A more complex type is ‘third party’ VNM, which will occur in the Dandenong Precinct Energy Project. It plans

…a central 2 4MWe central trigeneration plant, connected to a district hot water reticulation network and Energy Transfer Stations within each precinct building to supply heating, or cooling using absorption chillers. Heating, cooling and locally generated electricity will be sold to precinct customers.

As per the Coca Cola Building example, this arrangement uses the public grid to transfer electricity, and incurs full pass through of network charges to purchasing customers. The major difference is that in this VNM example, the generator is able to offset electrical demand of multiple customers within the precinct.

If community groups could get similar deals, it would open up a vast array of possibilities and greatly increase their financial viability. They could, for instance, negotiate leases on derelict land to install PV arrays of 100 kW or more and distribute the value of the exported energy among shareholders.

Companies specialising in developing co- or tri-generation projects could sell them on the basis that the energy generated could be sold to customers in a range of locations.

As in California, people with no capacity to generate their own renewable energy – public and private housing tenants, for instance – could own shares in renewable energy projects that would help to reduce their bills, assuming the exported energy could be credited against their household consumption.

Landlords could install PV systems on the roofs of shopping centres of apartment buildings and sell the exported energy to tenants for less than they would be paying in the retail market.

Local councils could use the energy generated at one of their facilities to offset consumption at another facility.

There are three things standing in the way of this becoming a reality. One, although there is nothing in the NER to prevent VNM, there is no specific process for it either, so any retailer and/or network business could drag their feet in responding to a request to institute VNM.

The second issue is wheeling charges. Usually consumers pay the full distribution charge for the use of the network, whether they are exporting energy next door or across the region. Wheeling charges amount to a way of recognising that energy travelling shorter distances through the network typically costs the network business less in infrastructure and maintenance. (This is different to the issue of line losses – the value of the energy lost in travelling long distances.)

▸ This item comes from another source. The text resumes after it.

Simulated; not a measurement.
{"formula": "Ba3P2", "space_group": "I-42d", "property": "surface energy and band edges", "of": {"face": "(1 1 0)", "terminations": ["Ba, with 2 P at 0.53 Å beneath it as cut", "P, with Ba2P2 at 0.15 Å beneath it as cut"]}, "method": {"name": "r²SCAN+rVV10 on a slab", "program": "dft"}, "notes": ["The slab's two sides differ, so its energy and stress are their means, and any pair of numbers is in the order of the terminations.", "The slab is bare and stoichiometric. A learned potential (PET-OMat) chose its cut."], "caution": "Some of these results are doubtful; see the notes after them.", "values": {"mean_surface_energy_J_per_m2": null, "ionisation_energy_eV": null, "electron_affinity_eV": null}, "structure": {"cell": {"a": 9.775, "c": 29.275}, "sites": [["Ba", "16e", 0.0633, 0.1862, 0.0653], ["Ba", "16e", 0.0692, 0.188, 0.3909], ["Ba", "16e", 0.0851, 0.1622, 0.7319], ["P", "8c", 0, 0, 0.1652], ["P", "8d", 0.3783, 0.25, 0.125], ["P", "16e", 0.138, 0.2399, 0.2885]], "relaxed_in": "r²SCAN+rVV10", "starting_structure": "a calculated one from the Materials Project", "slab": {"atoms": 120, "thickness_A": 20.7, "surface_cell": {"a": 13.82, "b": 16.19, "gamma": 115.3}}}, "ground_state": {"method": "r²SCAN+rVV10", "program": "dft", "energy_above_hull_meV_per_atom": 0, "magnetic_order": "none"}, "notes_on_the_results": {"notes": ["As cut, the slab has an electric field inside, from a polar cut or from charge that passes between its sides, and it wasn't relaxed. Another termination of this face needn't have one. Such a field tilts a slab's levels, and makes its energy depend on its thickness. So its figures are unreliable, and none is given as a value.", "The cut breaks 14.3 Ba–P (3.18 to 3.59 Å) bonds per nm², besides 1.0 Ba–P (3.79 Å) contacts, for the two new faces together.", "The remaining notes are on the crystal's structure and ground state.", "Learned potentials relaxed some other structures of this formula and put them higher, and DFT didn't calculate them, so one may still be lower.", "In r²SCAN+rVV10, a gap as narrow as this crystal's is often half the real one, or less."], "on_the_method": {"known_error": "None applies, since it gives no value."}}, "run_times": {"this_property": ["The learned potential PET-OMat, first guess at the structure, which DFT may not use (40 atoms): 11 s on 4 vCPUs (AMD EPYC).", "The learned potential PET-OMat, screening and relaxations of candidate slabs, 3 runs (at most 128 atoms): from 54 s (1 face) to 6.4 min (12 faces) on 16 vCPUs (AMD EPYC), summing to 8.8 min.", "r²SCAN+rVV10 relaxation in a fixed cell, 10 runs (cell with vacuum): from 35 s (40 atoms, 9 k-points, 6 steps) to 14 min (120 atoms, 12 k-points, 11 steps) on 16 vCPUs, summing to 41 min.", "r²SCAN+rVV10 single point, 24 runs: from 10 s (40 atoms, 4 k-points, cell with vacuum) to 18 min (120 atoms, 24 k-points, cell with vacuum) on 16 vCPUs, summing to 98 min.", "r²SCAN+rVV10 single point with band energies, 6 runs: from 11 s (40 atoms, 16 k-points, bands at 1 k-point) to 14 min (120 atoms, 24 k-points, bands at 14 k-points, cell with vacuum) on 16 vCPUs (AMD EPYC), summing to 42 min.", "HSE06 single point (40 atoms, 9 k-points): 49 s on 32 vCPUs (Intel Xeon).", "HSE06 single point, 3 runs (cell with vacuum): from 72 s (40 atoms, 4 k-points) to 7.4 min (80 atoms, 4 k-points) on 16 vCPUs (AMD EPYC), summing to 12 min.", "Together these used 54 vCPU-hours.", "These runs were for 6 cuts of its faces together."]}}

There is currently no methodology for calculating wheeling charges in the NEM. Hopefully the network businesses will see that it is in their interest to either develop a relatively straightforward methodology, or to negotiate in good faith. The longer-term alternative is that co- and trigeneration proponents and community groups will try to do more behind the meter or on private networks, cutting existing network businesses out of the picture altogether.

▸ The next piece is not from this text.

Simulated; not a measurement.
{"formula": "Tl2Y2UTe6", "space_group": "C2/m", "property": "band gap", "method": {"name": "HSE06, without phonons or spin–orbit coupling", "program": "dft", "known_error": "We have no test on such magnets, and in our tests on four magnetic dioxides of actinides HSE06 missed the measured gap by 0.3 eV on average."}, "notes": ["Whether the gap is direct is judged in the zone of the magnetic cell, which is twice as large as the crystal's primitive cell and folds its bands.", "Spin–orbit coupling, which is left out, splits a partly filled f shell, and may change this gap markedly.", "The remaining notes are on the crystal's structure and ground state.", "A partly filled 5f shell has several states in r²SCAN, and a calculation can end in one that is up to 0.1 eV per atom above the lowest, with another gap and another ranking of the magnetic orders.", "The ground state's moments on uranium are the spins alone, without the orbital moments that spin–orbit coupling brings. The real moments on uranium, and their order, may be quite different, or they may vanish.", "r²SCAN+rVV10 can choose the wrong magnetic order, or give one to a crystal that really has none."], "caution": "The crystal's structure or ground state is in some doubt; see the notes after the results.", "structure": {"cell": {"a": 7.58, "b": 13.216, "c": 8.473, "beta": 107.76}, "sites": [["Tl", "4g", 0, 0.1661, 0], ["Y", "4h", 0, 0.3315, 0.5], ["U", "2c", 0, 0, 0.5], ["Te", "4i", 0.2606, 0, 0.284], ["Te", "8j", 0.2402, 0.1649, 0.7175]], "relaxed_in": "r²SCAN+rVV10", "starting_structure": "a calculated one from the Alexandria database"}, "values": {"band_gap_eV": 1.4, "gap_type": "indirect", "least_direct_gap_eV": 1.47, "band_gap_with_spin_orbit_eV": null}, "ground_state": {"method": "r²SCAN+rVV10", "program": "dft", "energy_above_hull_meV_per_atom": 40, "band_gap_eV": 0.7, "band_gap_with_spin_orbit_eV": 0.53, "magnetic_order": "antiferromagnetic"}, "notes_on_the_results": {"notes": ["HSE06 with spin–orbit coupling isn't set up here for magnets. The change that the coupling makes in r²SCAN+rVV10 would leave a gap of 1.23 eV, but what it does to this partly filled shell there needn't hold in HSE06.", "The remaining notes are on the crystal's structure and ground state.", "In its magnetic order, a distortion strains the crystal by up to 0.4%, which is averaged out in the structure that is given.", "The ground state's band edges weren't searched for again with spin–orbit coupling, so its gap with that may be too wide."]}, "run_times": {"this_property": ["HSE06 single point with band energies, 2 runs (22 atoms, 12 k-points, bands at 9 k-points, spin-polarised): 71 min to 2.4 h each on 32 vCPUs (Intel Xeon).", "PBEsol+U single point, 2 runs (22 atoms, 4 k-points, spin-polarised): 23 s to 11 min each on 4 vCPUs (Intel Xeon).", "PBEsol+U search for the lowest filling of the orbitals (22 atoms, 4 k-points, spin-polarised, light settings): 8.7 min on 4 vCPUs (Intel Xeon).", "Together these used 115 vCPU-hours."]}}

The third hurdle is retailers, who will need to develop software systems to calculate the net surplus or deficit of energy at the point of consumption after the exported energy from the host site is taken into account. Here too, there is a market niche for clever retailers to tap into early, offering competitive rates and terms for VNM customers.

TEC and ISF will hold a workshop in Sydney on July 30 with representatives from industry, network businesses and community renewable energy sector to thrash out whether VNM could become a reality in the NEM through informal negotiations with networks and retailers, or whether – more likely – we need to go down the long and winding road of a rule change request to the AEMC.